The mockumentary follows the adventures of four flatmates in a ramshackle shabby house in Wellington: the relatively youthful Viago (Waititi), Deacon (Jonathan Brugh), Vladislav (Clement) who clock in at a mere several hundred years apiece each and the positively ancient 8000-year-old veteran Petyr (Ben Fransham).

Clement and Waititi base their film on the premise of “What if vampires were just like us?” Or, more specifically, just like any group of young people in a communal living environment.

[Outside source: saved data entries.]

DFT results

r2SCAN+D3(BJ) predicts that Mo1 S4 Te4 W3 in Pm, #6 (remark: doubtful) has a density of states within about 0.4 eV of the Fermi level of 0.243 states/eV per atom.
B3LYP predicts that a neutral Se vacancy (next to 3 Ge and 3 Sn) in SnGe3Se2Te2 in R3m (32-atom cell) has a calculated gap between filled and empty levels of 0.564 eV.
DFT (PBEsol) gives Mo1 W3 in I4/mmm, #139 (biaxially strained by +1% in the (001) plane) a lattice constant a of 4.494 Å and a lattice constant c of 6.244 Å.
PW91 gives a (110)-cut slab of Ga1 P1 (ca. 12 Å thick) an electron affinity of 3.98 eV.
DFT (PBE) predicts that the (10-10) surface of Hf2ZrC3 in P-3m1 (5.7 Å film) has a surface energy of 3.78 J/m2.
DFT (LDA) gives a (100) slab of Ge4 Si1 in C2/m, #12 (hydrogen-terminated film, 11.4 Å thick) a distance between the film's outermost nuclei other than H of 10.18 Å and a shortest distance between two atoms other than H of 2.370 Å.
DFT (PBE) predicts that rutile VO2 in P4_2/mnm, #136 has a density of states within about 0.2 eV of the Fermi level of 0.484 states/eV per atom, a spin polarisation near the Fermi level of 91.77 % and a largest spin moment on one atom of 1.039 μB.
PBE+D3(BJ) predicts that a neutral Ga vacancy (site 1 of 4) in Ga4Te2SeS in P3m1 (32-atom cell, from the pure elements) has a formation energy of 1.84 eV.
DFT (PBEsol) gives zinc on the aluminum site (Zn_{Al}) (site 1 of 3) in Al3 Ga1 O6 in R3, #146 (substituted fraction x = 1/12) a net spin moment of the cell of 0.999 μB and a largest spin moment on one atom of 0.117 μB.
DFT (PBE) gives a (110)-cut slab of In1 Sb1 (ca. 9 Å thick, outermost antimony exchanged for arsenic) an ionization energy of 4.72 eV.
DFT (r2SCAN) gives Al4 As3 P1 in R3m, #160 a lattice constant a of 3.978 Å and a lattice constant c of 38.96 Å.
DFT (PBEsol) predicts that a (10-10) slab of Al2 Cu1 in P-3m1, #164 (film 12.3 angstroms in thickness) has a work function of 4.12 eV.
PBEsol+D3(BJ) gives a neutral Ga-on-P antisite in GaAlP2 in P-4m2 (32-atom cell) (remark: doubtful: the moment doesn't fit the electron count, so bands are partly filled on this k-mesh) a net spin moment of the cell of 0.889 μB and a largest spin moment on one atom of 0.119 μB.
DFT (PBEsol) predicts that In6AlGaN8 in Cm has a volume of 11.7 Å³/atom.
PBE+D3(BJ) gives iodine on the sulfur site (I_{S}) in Pt2 S1 Se1 Te2 in P3m1, #156 (substituted fraction x = 1/4) a lattice constant a of 3.903 Å, a lattice constant c of 9.911 Å, a mean distance from the doped site to its 3 nearest neighbours of 2.770 Å and a change in volume per atom of 4.605 %.
HSE06@PBE gives a (010) slab of Pb5 S4 Se1 in Immm, #71 (film 5.9 angstroms in thickness) an electron affinity of 2.66 eV.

Computed values

[PBE+D3(BJ)] W2Mo2S5Te3 (Cm), -1.5% biaxial strain in the (010) plane: lattice constant a = 15.62 Å, lattice constant b = 3.298 Å, lattice constant c = 11.07 Å, density = 7.529 g/cm³, mean distance to the nearest neighbour = 2.466 Å, shortest distance from Mo to its first shell of neighbours = 2.390 Å
[GGA-PBE] AuPtVSi3 (#26): lattice constant a = 3.533 Å, lattice constant b = 9.157 Å, lattice constant c = 5.520 Å
[r²SCAN] Ru3Mo (#156), +1% strain applied along the [0001] axis: lattice constant a = 2.721 Å, lattice constant c = 35.35 Å, density = 11.70 g/cm³, mean distance to the nearest neighbour = 2.679 Å, shortest distance from Mo to its first shell of neighbours = 2.715 Å, longest distance from Mo to its first shell of neighbours = 2.972 Å
[r²SCAN] WC-type niobium(III) nitride: lattice constant a = 2.953 Å, lattice constant c = 2.876 Å, density = 8.174 g/cm³, mean distance to the nearest neighbour = 2.230 Å, shortest distance from N to its first shell of neighbours = 2.230 Å, longest distance from N to its first shell of neighbours = 2.230 Å [observed: a = 2.94, c = 2.79 Å (diffraction); NbN (hexagonal): density 8.4 g/cm³]
[GGA-PBE] Rb2NiTe2 (Immm), -2% uniaxial strain along [010]: lattice constant a = 3.922 Å, lattice constant b = 8.018 Å, lattice constant c = 10.97 Å, density = 4.666 g/cm³, mean distance to the nearest neighbour = 3.016 Å, shortest distance from Rb to its first shell of neighbours = 3.696 Å
[GGA-PBE] Ga4PAs3 (Cm): lattice constant a = 13.33 Å, lattice constant b = 4.024 Å, lattice constant c = 6.961 Å, density = 4.829 g/cm³, mean distance to the nearest neighbour = 2.437 Å, β of the conventional cell = 100.1 °
[GGA-PBE] Ge2Si3 (Cm): lattice constant a = 13.09 Å, lattice constant b = 3.952 Å, lattice constant c = 9.670 Å, density = 3.503 g/cm³, mean distance to the nearest neighbour = 2.393 Å, β of the conventional cell = 119.5 °
[GGA-PBEsol] SnTiS4 (#74): lattice constant a = 6.853 Å, lattice constant b = 7.304 Å, lattice constant c = 10.16 Å, density = 3.851 g/cm³, mean distance to the nearest neighbour = 2.454 Å, shortest distance from Sn to its first shell of neighbours = 2.544 Å
[GGA-PBEsol] ZnMg3O4 (#221): lattice constant a = 4.228 Å, density = 4.444 g/cm³, mean distance to the nearest neighbour = 2.114 Å, shortest distance from Mg to its first shell of neighbours = 2.114 Å, longest distance from Mg to its first shell of neighbours = 2.114 Å
[r²SCAN] Zn5Se3Te2 (Imm2), -1% uniaxial strain along [001]: lattice constant a = 4.154 Å, lattice constant b = 20.78 Å, lattice constant c = 5.761 Å, density = 5.469 g/cm³, mean distance to the nearest neighbour = 2.486 Å, shortest distance from Zn to its first shell of neighbours = 2.449 Å
[GGA-PBEsol] Ru2Sr3O5Br2 (#139), +3% (001) biaxial strain: lattice constant a = 4.082 Å, lattice constant c = 24.01 Å, density = 5.850 g/cm³, mean distance to the nearest neighbour = 2.298 Å, shortest distance from Sr to its first shell of neighbours = 2.511 Å, longest distance from Sr to its first shell of neighbours = 2.912 Å
[r²SCAN] CuMg2 (#180), -1% strain applied along the [1-100] axis: lattice constant a = 5.186 Å, lattice constant c = 13.52 Å, density = 3.526 g/cm³, mean distance to the nearest neighbour = 2.667 Å, shortest distance from Cu to its first shell of neighbours = 2.593 Å, longest distance from Cu to its first shell of neighbours = 2.721 Å
[GGA-PBEsol] MoNbN2 (#187), at 2.5 GPa: lattice constant a = 2.885 Å, lattice constant c = 5.661 Å, density = 8.829 g/cm³, mean distance to the nearest neighbour = 2.177 Å, shortest distance from Nb to its first shell of neighbours = 2.204 Å, longest distance from Nb to its first shell of neighbours = 2.204 Å
[GGA-PBEsol] Ga4In2NSb5 (#156): lattice constant a = 4.243 Å, lattice constant c = 21.23 Å, density = 5.675 g/cm³, mean distance to the nearest neighbour = 2.524 Å
[GGA-PBE] In3CoHo8 (#186): lattice constant a = 10.32 Å, lattice constant c = 6.983 Å [observed: a = 10.286, c = 6.903 Å (X-ray powder diffraction)]
[GGA-PBE] Zr4HfN5 (#166), -1.5% strain applied along the [0001] axis: lattice constant a = 3.252 Å, lattice constant c = 39.22 Å, density = 8.505 g/cm³, mean distance to the nearest neighbour = 2.278 Å, shortest distance from Hf to its first shell of neighbours = 2.256 Å, longest distance from Hf to its first shell of neighbours = 2.256 Å
[GGA-PBEsol] L10-ordered GaMn, +0.5% (001) biaxial strain: lattice constant a = 2.700 Å, lattice constant c = 3.558 Å, density = 7.978 g/cm³, mean distance to the nearest neighbour = 2.610 Å, shortest distance from Mn to its first shell of neighbours = 2.610 Å, longest distance from Mn to its first shell of neighbours = 2.700 Å
[GGA-PBE] Pt2Ni2GeSi3 (P4mm): lattice constant a = 3.358 Å, lattice constant c = 9.822 Å, density = 9.962 g/cm³, mean distance to the nearest neighbour = 2.351 Å, shortest distance from Pt to its first shell of neighbours = 2.405 Å, longest distance from Pt to its first shell of neighbours = 2.977 Å
[PBE+U] V2ZnBa3O9 (#164): lattice constant a = 5.683 Å, lattice constant c = 6.981 Å
[GGA-PBE] KZnP (P63/mmc), -1% biaxial strain in the (0001) plane: lattice constant a = 4.053 Å, lattice constant c = 10.27 Å, density = 3.079 g/cm³, mean distance to the nearest neighbour = 2.718 Å, shortest distance from K to its first shell of neighbours = 3.474 Å, longest distance from K to its first shell of neighbours = 3.474 Å [observed: unstrained KZnP (P63/mmc): a = 4.09, c = 10.14 Å (diffraction)]
[rev-vdW-DF2] AlBN2 (P-6m2): lattice constant a = 2.879 Å, lattice constant c = 6.922 Å, density = 2.200 g/cm³, mean distance to the nearest neighbour = 1.662 Å
[DFT-LDA] Hf2SrCaO6 (#123), at 12 GPa: lattice constant a = 3.979 Å, lattice constant c = 7.958 Å, density = 7.652 g/cm³, mean distance to the nearest neighbour = 2.149 Å, mean distance from the Ca site to its 12 nearest neighbours = 2.798 Å
[GGA-PBEsol] YCI, two-dimensional structure: lattice constant a = 3.835 Å, lattice constant b = 7.171 Å, mean distance to the nearest neighbour = 2.238 Å, height between the outermost atoms = 6.911 Å, shortest distance from C to its first shell of neighbours = 1.327 Å, longest distance from C to its first shell of neighbours = 1.327 Å
[GGA-PBE] NiPdSi2 (#31), -3% (100) biaxial strain: lattice constant a = 3.551 Å, lattice constant b = 5.271 Å, lattice constant c = 5.743 Å, density = 6.838 g/cm³, mean distance to the nearest neighbour = 2.345 Å, shortest distance from Ni to its first shell of neighbours = 2.352 Å
[GGA-PBEsol] GeSi4 (#160), -0.75% (0001) biaxial strain: lattice constant a = 3.844 Å, lattice constant c = 47.55 Å, density = 3.029 g/cm³, mean distance to the nearest neighbour = 2.354 Å, shortest distance from Si to its first shell of neighbours = 2.347 Å, longest distance from Si to its first shell of neighbours = 2.398 Å
[GGA-PBE] InOF (Fddd), -0.75% biaxial strain in the (010) plane: lattice constant a = 7.088 Å, lattice constant b = 8.540 Å, lattice constant c = 10.24 Å, density = 6.419 g/cm³, mean distance to the nearest neighbour = 2.159 Å, shortest distance from F to its first shell of neighbours = 2.157 Å [observed: InOF (Fddd): a = 7.039, b = 8.356, c = 10.186 Å (diffraction, on the paper's own axes); unstrained InOF (Fddd): density 6.6 g/cm³]
[r²SCAN] PbCdSeTe (R3m), -1.5% uniaxial strain along [11-20]: lattice constant a = 4.328 Å, lattice constant c = 21.32 Å, density = 7.655 g/cm³, mean distance to the nearest neighbour = 2.969 Å, shortest distance from Pb to its first shell of neighbours = 3.099 Å, longest distance from Pb to its first shell of neighbours = 3.208 Å
[GGA-PBE] Ga3AsSb2 (#44): lattice constant a = 4.288 Å, lattice constant b = 12.85 Å, lattice constant c = 6.053 Å, density = 5.253 g/cm³, mean distance to the nearest neighbour = 2.561 Å
[GGA-PBEsol] WTaC2 (#123): lattice constant a = 3.111 Å, lattice constant c = 4.385 Å, density = 15.21 g/cm³, mean distance to the nearest neighbour = 2.193 Å, shortest distance from W to its first shell of neighbours = 2.193 Å, longest distance from W to its first shell of neighbours = 2.200 Å
[PBE+D3(BJ)] AlB3N4 (C2/m): lattice constant a = 26.75 Å, lattice constant b = 2.609 Å, lattice constant c = 4.464 Å, density = 2.465 g/cm³, mean distance to the nearest neighbour = 1.498 Å, β of the conventional cell = 93.45 °
[r²SCAN] GaAlCs2S4 (#5), +2.4% (001) biaxial strain: lattice constant a = 7.699 Å, lattice constant b = 12.67 Å, lattice constant c = 5.823 Å, density = 3.125 g/cm³, mean distance to the nearest neighbour = 2.620 Å, shortest distance from Al to its first shell of neighbours = 2.258 Å
[r2SCAN+D3(BJ)] Mo3WS6Se2 (#8), at 6 GPa: lattice constant a = 24.32 Å, lattice constant b = 3.152 Å, lattice constant c = 5.457 Å, density = 6.692 g/cm³, mean distance to the nearest neighbour = 2.403 Å, shortest distance from Mo to its first shell of neighbours = 2.381 Å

Simulation summary

thermal ALD of IrSi on Si-terminated IrSi(011) (axes b < a < c) from Ir(C2H4)2Cp, then Si2Cl6, then H2, doses: 10 Pa for 2 s then 100 Pa for 10 s then 100 Pa for 10 s, with 5 s purges by a mean-field microkinetic model on optB88-vdW//rev-vdW-DF2 (worse than guessing on published processes) (remark: this model missed its lab check; growth from the precursor alone may be false; the model has no sink for the precursor's carbon, so any that stays limits growth; self-limited growth, off the film's composition) -> net Ir growth per cycle (300 °C) 3.2 atoms/nm², net Si growth per cycle (300 °C) 0.64 atoms/nm²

Simulation summary

## tetragonal CsBH4S4 (space group I-4)
r²SCAN results
calculated band gap: 4.57 eV

## hexagonal BeRhLu (space group P63/mmc)
r²SCAN results
atomic volume: 16.5 A^3/atom

## K2YGaTe4 (space group P-1)
r²SCAN results
atomic volume: 36.3 A^3/atom

## orthorhombic CoRbO2 (space group Pna21)
r²SCAN+U results
magnetic moment: 0.00 Bohr magnetons per atom

## trigonal TiP2Se3S3 (space group P-3)
r²SCAN results
calculated band gap: 1.35 eV

## monoclinic MnNaP2O7 (space group C2)
r²SCAN+U results
magnetic moment: 0.00 Bohr magnetons per atom

## cubic Mg2Th (space group Fd-3m)
anisotropic Eliashberg theory in PBEsol results
anisotropic Eliashberg T_c: 1.4 K

## orthorhombic PtRb2SbAs (space group Pnma)
HSE06 results
calculated band gap: 1.68 eV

Zr5CdPb3 (P6_3/mcm, No. 193), structure optimized with r2SCAN by GGA-PBEsol -> ballistic-limit conductance per cross-sectional area, current crossing the (0001) plane 0.495 ×10¹⁵ S/m², ballistic-limit conductance per cross-sectional area, current crossing the (10-10) plane 0.205 ×10¹⁵ S/m², ballistic-limit conductance per cross-sectional area, current crossing the (11-20) plane 0.208 ×10¹⁵ S/m², ballistic-limit conductance per cross-sectional area, current crossing the (10-11) plane 0.424 ×10¹⁵ S/m²
niobium indium carbide MAX phase, structure optimized with r2SCAN by HSE -> ballistic-limit conductance per cross-sectional area, current crossing the (0001) plane 0.381 ×10¹⁵ S/m², ballistic-limit conductance per cross-sectional area, current crossing the (10-10) plane 0.546 ×10¹⁵ S/m², ballistic-limit conductance per cross-sectional area, current crossing the (11-20) plane 0.541 ×10¹⁵ S/m², ballistic-limit conductance per cross-sectional area, current crossing the (10-11) plane 0.544 ×10¹⁵ S/m²
YZnAl (P6_3/mmc, No. 194), structure optimized with r2SCAN by HSE -> ballistic-limit conductance per cross-sectional area, current crossing the (0001) plane 0.327 ×10¹⁵ S/m², ballistic-limit conductance per cross-sectional area, current crossing the (10-10) plane 0.457 ×10¹⁵ S/m², ballistic-limit conductance per cross-sectional area, current crossing the (11-20) plane 0.474 ×10¹⁵ S/m², ballistic-limit conductance per cross-sectional area, current crossing the (10-11) plane 0.458 ×10¹⁵ S/m²
hexagonal molybdenum phosphide by TASK (remark: not checked against measurements) -> ballistic-limit conductance per cross-sectional area, current crossing the (0001) plane 0.737 ×10¹⁵ S/m², ballistic-limit conductance per cross-sectional area, current crossing the (10-10) plane 0.592 ×10¹⁵ S/m², ballistic-limit conductance per cross-sectional area, current crossing the (11-20) plane 0.599 ×10¹⁵ S/m², ballistic-limit conductance per cross-sectional area, current crossing the (10-11) plane 0.683 ×10¹⁵ S/m², orientation-averaged ballistic conductance per unit area 0.657 ×10¹⁵ S/m²
iridium by r²SCAN (remark: not checked against measurements) -> ballistic-limit conductance per cross-sectional area, current crossing the (001) plane 2.02 ×10¹⁵ S/m², ballistic-limit conductance per cross-sectional area, current crossing the (110) plane 2.01 ×10¹⁵ S/m², ballistic-limit conductance per cross-sectional area, current crossing the (111) plane 1.89 ×10¹⁵ S/m², orientation-averaged ballistic conductance per unit area 2.01 ×10¹⁵ S/m²
YAlSi (Cmcm, No. 63), r2SCAN-relaxed structure, a < c < b by GGA-PBEsol -> ballistic-limit conductance per cross-sectional area, current crossing the (001) plane 0.374 ×10¹⁵ S/m², ballistic-limit conductance per cross-sectional area, current crossing the (100) plane 0.504 ×10¹⁵ S/m², ballistic-limit conductance per cross-sectional area, current crossing the (010) plane 0.269 ×10¹⁵ S/m², ballistic-limit conductance per cross-sectional area, current crossing the (110) plane 0.478 ×10¹⁵ S/m², ballistic-limit conductance per cross-sectional area, current crossing the (101) plane 0.452 ×10¹⁵ S/m², ballistic-limit conductance per cross-sectional area, current crossing the (011) plane 0.362 ×10¹⁵ S/m²
1T-nickel ditelluride (P-3m1, No. 164), structure optimized with r2SCAN by GGA-PBEsol (remark: without dispersion, so weakly bound layers or chains may lie too far apart) -> ballistic-limit conductance per cross-sectional area, current crossing the (0001) plane 0.534 ×10¹⁵ S/m², ballistic-limit conductance per cross-sectional area, current crossing the (10-10) plane 0.556 ×10¹⁵ S/m², ballistic-limit conductance per cross-sectional area, current crossing the (11-20) plane 0.567 ×10¹⁵ S/m², ballistic-limit conductance per cross-sectional area, current crossing the (10-11) plane 0.543 ×10¹⁵ S/m²
LaIr3Ge2 (P6/mmm, No. 191), structure optimized with r2SCAN by HSE -> ballistic-limit conductance per cross-sectional area, current crossing the (0001) plane 0.661 ×10¹⁵ S/m², ballistic-limit conductance per cross-sectional area, current crossing the (10-10) plane 0.238 ×10¹⁵ S/m², ballistic-limit conductance per cross-sectional area, current crossing the (11-20) plane 0.238 ×10¹⁵ S/m², ballistic-limit conductance per cross-sectional area, current crossing the (10-11) plane 0.558 ×10¹⁵ S/m²
La3Ru8B6 (Fmmm, No. 69), relaxed using the r2SCAN functional, a the shortest axis and c the longest by GGA-PBEsol -> ballistic-limit conductance per cross-sectional area, current crossing the (111) plane 0.563 ×10¹⁵ S/m²
La3Pt4 (R-3, No. 148), structure optimized with r2SCAN by r²SCAN -> ballistic-limit conductance per cross-sectional area, current crossing the (0001) plane 0.318 ×10¹⁵ S/m², ballistic-limit conductance per cross-sectional area, current crossing the (10-10) plane 0.219 ×10¹⁵ S/m², ballistic-limit conductance per cross-sectional area, current crossing the (11-20) plane 0.217 ×10¹⁵ S/m², ballistic-limit conductance per cross-sectional area, current crossing the (10-11) plane 0.299 ×10¹⁵ S/m²
NbNiSi (Pnma, No. 62), r²SCAN geometry, b < a < c setting by r²SCAN + SOC -> ballistic-limit conductance per cross-sectional area, current crossing the (001) plane 0.394 ×10¹⁵ S/m², ballistic-limit conductance per cross-sectional area, current crossing the (100) plane 0.497 ×10¹⁵ S/m², ballistic-limit conductance per cross-sectional area, current crossing the (010) plane 0.338 ×10¹⁵ S/m², ballistic-limit conductance per cross-sectional area, current crossing the (110) plane 0.375 ×10¹⁵ S/m², ballistic-limit conductance per cross-sectional area, current crossing the (101) plane 0.457 ×10¹⁵ S/m², ballistic-limit conductance per cross-sectional area, current crossing the (011) plane 0.359 ×10¹⁵ S/m²
L12 lanthanum tristannide, structure optimized with r2SCAN by r²SCAN + SOC -> ballistic-limit conductance per cross-sectional area, current crossing the (001) plane 0.740 ×10¹⁵ S/m², ballistic-limit conductance per cross-sectional area, current crossing the (110) plane 0.722 ×10¹⁵ S/m², ballistic-limit conductance per cross-sectional area, current crossing the (111) plane 0.716 ×10¹⁵ S/m²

The topics may be obvious – sorting out the cleaning roster (cleaning being an especially gruesome task in a vampire household), our essentially medieval chums grappling with social media etc – but in the hands of Clement and Waititi they are hilarious. Even in the media screening attended by the usual handful of reviewers, one person could not stop laughing right from the get go.

There’s just the right amount of gore and gross-out to appeal to a younger audience and to remind audiences that yes, vampires really do kill people. The directors squeeze the most out of their chosen mockumentary format by lampooning coming-out of the closet docos and reality police shows.

Clocking in at just under 90 minutes, WHAT WE DO IN THE SHADOWS does not outstay its welcome and is perfectly structured, its mix of set pieces livened up with a string of new mates and/or victims and run-ins with the vampires’ arch rivals, the werewolves.

WHAT WE DO IN THE SHADOWS is The Young Ones meets The Munsters and a welcome comedic addition to our vampire-obsessed times. The film opens in cinemas September 4.